As broadcasters migrate to IP, nearly two thirds would use telco networks for video transport

August 12, 2010 – A recent survey by video transport solutions provider Nevion has found that content owners, and in particular, broadcasters, are keen to use communications service providers’ IP networks for video transport. Of more than 200 content owners from across the globe - including broadcasters, cable TV companies, film studios, government agencies and educational institutions – 25% are already taking advantage of service providers’ IP networks, and a further 45% would consider doing so. Broadcasters appear particularly enthusiastic about the opportunity of working with service providers, with 65% saying they would do so.
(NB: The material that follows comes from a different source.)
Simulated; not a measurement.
{"formula": "Ra2PoO", "space_group": "P4/nmm", "property": "relaxed structure and formation energy", "method": {"name": "r²SCAN+rVV10", "program": "our DFT code", "known_error": "On compounds with a large volume per atom in our tests, it missed measured formation enthalpies by 0.06 eV per atom and volumes by 1.7% on average."}, "notes": ["A learned potential took the relaxation's first steps, and DFT finished it. No distortion of lower symmetry was looked for, except any that an order of spins or orbitals brings, so the crystal may be unstable against one.", "The values with spin–orbit coupling rest on a further run, with no atom moved. All the others leave it out. In our tests on six compounds, our DFT code and VASP differed by 0.01 eV per atom on average in the coupling's effect on the formation energy.", "The hull is built from a list of measured and predicted phases of these elements, in the same method. Most of those were relaxed by a learned potential and then loosely by DFT, which in a few left the potential's cell as it was.", "Without spin–orbit coupling, which lowers free atoms of Tl, Pb, Bi and Po, the cohesive energy is too high.", "The density takes Po's mass number as 209.", "A label such as Ra1 counts that element's sites, in the structure's order.", "The formation energy is relative to bcc Ra, simple cubic Po and O₂ molecules.", "Our list of phases has no other structure of this formula, so none was compared.", "Nearly all the compounds of Po and Ra from which the hull is built are copies of like elements' compounds, so a missing competing phase is likelier than usual.", "Polonium and radium have no stable isotopes, so this crystal is radioactive.", "Without spin–orbit coupling, the gap in r²SCAN+rVV10 of a compound of Pb, Bi or Po can be far wider than the real one, as it is in PbTe and Bi₂Te₃.", "With spin–orbit coupling a gap in r²SCAN+rVV10 is usually too narrow, so it needn't be nearer the real one than the gap without."], "structure": {"origin_choice": 2, "cell": {"a": 5.239, "c": 10.386}, "sites": [["Ra", "2a", 0.75, 0.25, 0], ["Ra", "2c", 0.25, 0.25, 0.3315], ["Po", "2c", 0.25, 0.25, 0.704], ["O", "2c", 0.25, 0.25, 0.0891]], "relaxed_in": "r²SCAN+rVV10", "before_relaxation": {"source": "a guess, made by putting other elements into another crystal's structure, with its cell estimated from like compounds, by learned potentials and a fit to DFT's volumes", "space_group": "P4/nmm", "origin_choice": 2, "cell": {"a": 5.291, "c": 10.655}, "sites": [["Ra", "2a", 0.75, 0.25, 0], ["Ra", "2c", 0.25, 0.25, 0.3379], ["Po", "2c", 0.25, 0.25, 0.7121], ["O", "2c", 0.25, 0.25, 0.0925]]}}, "values": {"formation_energy_eV_per_atom": -2.242, "energy_above_hull_meV_per_atom": 0, "cohesive_energy_eV_per_atom": 4.4, "band_gap_eV": 2.1, "gap_is_direct": true, "least_direct_gap_eV": 2.1, "density_g_per_cm3": 7.89, "volume_Å3_per_atom": 35.64, "magnetic_order": "none", "formation_energy_with_spin_orbit_eV_per_atom": -2.199, "band_gap_with_spin_orbit_eV": 1.52, "least_direct_gap_with_spin_orbit_eV": 1.52, "dimensions_of_bonding": 3, "is_polar": false, "nearest_neighbours_Å": {"Ra–O": 2.52, "Ra–Po": 3.72}, "neighbours": {"Ra1": "4 O at 2.78 Å, 4 Ra at 3.70 Å and 4 Po at 4.04 Å", "Ra2": "1 O at 2.52 Å and 5 Po (4 at 3.72 and 1 at 3.87 Å)", "Po": "9 Ra (4 at 3.72, 1 at 3.87 and 4 at 4.04 Å)", "O": "5 Ra (1 at 2.52 and 4 at 2.78 Å) [ORa₅ square pyramid]"}, "lowest_mixture_of_other_formulas": [{"formula": "RaO", "space_group": "P6_3/mmc", "share_of_atoms": 0.5, "formation_energy_eV_per_atom": -2.607, "structure_is_by_analogy": true}, {"formula": "RaPo", "space_group": "Fm-3m", "share_of_atoms": 0.5, "formation_energy_eV_per_atom": -1.755, "structure_is_by_analogy": true}], "energy_above_that_mixture_meV_per_atom": -61}, "notes_on_the_results": {"notes": ["Through its 4 O, Ra1 shares edges with 4 Ra, and corners with 8 Ra (Ra–O–Ra 109 to 141°). Through its 1 O, Ra2 shares corners with 4 Ra (Ra–O–Ra 109°). That count leaves out Po.", "The relaxed crystal is itself among the listed phases, one built by analogy with a form of Ba₂OTe.", "No moments survive from a start with parallel spins.", "The band gap is direct, at Γ."]}, "run_times": {"relaxation_and_ground_state": ["The learned potential PET-MAD, first guess at the structure, which DFT may not use (8 atoms): 9 s on 4 vCPUs (AMD EPYC).", "Our DFT code, r²SCAN+rVV10 single point, 2 runs (8 atoms): 23 s (32 k-points) and 47 s (36 k-points, spin-polarised) on 4 vCPUs (Intel Xeon).", "Our DFT code, r²SCAN+rVV10 relaxation (8 atoms, 36 k-points, 11 steps): 2.5 min on 4 vCPUs (Intel Xeon).", "Our DFT code, r²SCAN+rVV10 relaxation (8 atoms, 128 k-points, 6 steps): 51 s on 16 vCPUs (Intel Xeon).", "Our DFT code, r²SCAN+rVV10 single point with band energies, 2 runs (8 atoms, 36 k-points): 20 s (bands at 3 k-points) and 41 s (bands at 43 k-points) on 4 vCPUs (Intel Xeon).", "Our DFT code, r²SCAN+rVV10+SOC single point with band energies, 2 runs (8 atoms, 32 k-points): 40 s (bands at 11 k-points) and 4.8 min (with a search for the band edges over many further k-points) on 16 vCPUs (Intel Xeon).", "Together these used 2.0 vCPU-hours."]}}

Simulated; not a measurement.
{"formula": "UO", "space_group": "R-3m", "property": "relaxed structure and ground state", "method": {"name": "BLYP", "program": "dft", "in_general": "The crystal is relaxed with density functional theory in a plane-wave PAW code, using BLYP, a GGA functional, with spin. DFT starts from a learned potential's guess (PET-MAD or PET-OMat) where that lies near the starting structure, and from the starting structure too where the guess goes far. A few collinear magnetic orders are tried wherever a moment survives, and the relaxation keeps the starting symmetry unless such an order lowers it. All this is at 0 K, for perfectly ordered crystals, without zero-point energy, spin–orbit coupling, a Hubbard U or long-range dispersion forces.", "caveats": ["The moments on uranium are the spins alone, without the orbital moment, which opposes the spin and is usually as large or larger. The real moments on uranium, and their order, may be quite different, and in many such metals they vanish.", "Spin–orbit coupling, which is left out, splits the 5f bands of uranium, and DFT can miss strong correlation in them, so the real states at the Fermi level may be quite different.", "The ground state's runs didn't search the filling of the open d or f shell, so a state of lower energy, perhaps with a gap, may have been missed.", "Rock-salt UO is known only with some C or N in place of O. This is the ideal pure compound."]}, "notes": ["The moments on uranium are the spins alone, without the orbital moment, which opposes the spin and is usually as large or larger. The real moments on uranium, and their order, may be quite different, and in many such metals they vanish.", "Uranium has no stable isotope, so this crystal is radioactive."], "caution": "Some of these results are doubtful; see the notes after them.", "values": {"volume_Å3_per_atom": 15.26, "density_g_per_cm3": 13.82, "formation_energy_eV_per_atom": -2.399, "band_gap_eV": 0.0, "magnetic_order": "ferromagnetic", "net_spin_moment_μB_per_formula_unit": 2.1, "largest_atomic_spin_moment_μB": 1.68}, "structure": {"cell": {"a": 3.404, "c": 9.122}, "sites": [["U", "3a", 0, 0, 0], ["O", "3b", 0, 0, 0.5]], "relaxed_in": "BLYP", "starting_structure": "a calculated one from the Materials Project", "before_relaxation": {"left_out_as_compressed": true, "compared_with": "the relaxed cell, which is over 3% larger"}}, "notes_on_the_results": {"notes": ["Relaxed UO: space group R-3m, 2 atoms in the primitive cell, 15.26 Å³ per atom, 13.82 g/cm³", "The crystal began in space group Fm-3m with 2 atoms in the primitive cell, and lost some of that symmetry.", "Neighbours: U has 6 O at 2.48 Å [UO₆ octahedron, angles 86 to 94°]. O has 6 U at 2.48 Å. The shortest U–U distance is 3.40 Å.", "Formation energy: −2.399 eV per atom, from α-U (space group Cmcm) and O₂ molecules.", "Magnetism: ferromagnetic, with a net moment of 2.10 μB per formula unit (μ₀M = 0.800 T). The pairs that O bridges at over 140° are U–O–U at 4.97 Å (180°). The moments within atomic spheres, whose radii are about 0.4 of each atom's shortest bond and so grow with it, are U 1.68 μB.", "This is the lowest state found from 15 collinear starts. On the structure to which parallel spins first relaxed, rougher runs with fewer k-points give the states these energies in meV per U, by the share of U–U pairs that are opposed: parallel, 0; 1/4 at 3.51 Å and half at 4.96 Å, +17.0; half at 3.51 Å and all at 4.96 Å, +20; 1/3 at 3.51 Å and 1/3 at 4.96 Å, +24. With each relaxed and with the full k-points, the best other state lies 6.5 meV per U higher. The list leaves out further states, from +64 up.", "Parallel spins gain 17.7 meV per U on leaving the crystal's symmetry, under which the electrons share a degenerate level's orbitals equally. That comes from filling some of those orbitals rather than others, together with the distortion, and mostly from the filling if the atoms hardly move.", "Spin–orbit coupling, which is left out here, splits an f shell's levels by itself, so the real crystal may have no such gain and no such distortion.", "Band gap (BLYP): none, so it is a metal. The density of states at the Fermi level, averaged over about 0.1 eV, is 1.05 per eV per atom. Its spin polarisation is 51%, in favour of the majority spin. Spin–orbit coupling, which is left out, splits the 5f bands of uranium, and DFT can miss strong correlation in them, so the real states at the Fermi level may be quite different."]}, "run_times": {"this_calculation": ["The learned potential PET-OMat, first guess at the structure, which DFT may not use (2 atoms): 12 s on 4 vCPUs (AMD EPYC).", "BLYP single point, 22 runs: from 1 s (2 atoms, 8×8×8 k-mesh, light settings) to 26 s (2 atoms, 20×20×20 k-mesh, spin-polarised) on 4 vCPUs, summing to 1.9 min.", "BLYP single point (8 atoms, 2,000 k-points, spin-polarised): 44 s on 16 vCPUs (Intel Xeon).", "BLYP relaxation, 6 runs (spin-polarised): from 19 s (4 atoms, 722 k-points, 2 steps) to 52 s (4 atoms, 784 k-points, 8 steps) on 4 vCPUs (Intel Xeon), summing to 2.8 min.", "BLYP relaxation, 4 runs (spin-polarised): from 15 s (8 atoms, 361 k-points, 3 steps) to 2.6 min (4 atoms, 4,000 k-points, 6 steps) on 16 vCPUs (Intel Xeon), summing to 5.2 min.", "BLYP single point with band energies (2 atoms, 20×20×20 k-mesh, bands at 686 k-points, spin-polarised): 29 s on 4 vCPUs (Intel Xeon).", "Together these used 1.9 vCPU-hours."]}}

 “Broadcasters have previously been unconvinced of the ability of telco networks to handle their traffic. But with the growth of technologies such as HD, 3D and 3Gbps infrastructure, combined with the need to maximize revenues by selling content, broadcasters’ bandwidth needs are ever-increasing and telcos are the only companies with the infrastructure to meet them,” said Oddbjorn Bergem, CEO, Nevion. “While this presents a very attractive business opportunity that should be explored and maximized, service providers must understand the very specific needs of the broadcast industry for the relationship to be successful.”

Despite a willingness to work with service providers, content owners reported a number of apprehensions about doing so. Top of the list was the cost of using their networks (35%), closely followed by maintaining the quality of their content, with 31% concerned that service providers wouldn’t understand the importance of this. 22% were afraid of losing control over their content and the way it’s transported, while 17% felt that service providers’ fault escalation procedures wouldn’t have the level of response they expected.

“Maintaining video quality is one of the top priorities for content owners and this is particularly true when it comes to broadcast contribution networks where video is typically transported non-compressed or very lightly compressed,” explained Bergem. “Whereas IP is designed with high tolerance for error and for non-real-time transport, video transport introduces an extreme requirement for error-free, real-time delivery. With JPEG 2000 compression, service providers can achieve visually and mathematically lossless compression to preserve video quality; transport streams offer the control and monitoring capabilities broadcasters are used to; and protection switching provides redundancy to ensure SLAs are adhered to. These three elements are critical to maintaining a mutually beneficial relationship with broadcasters.”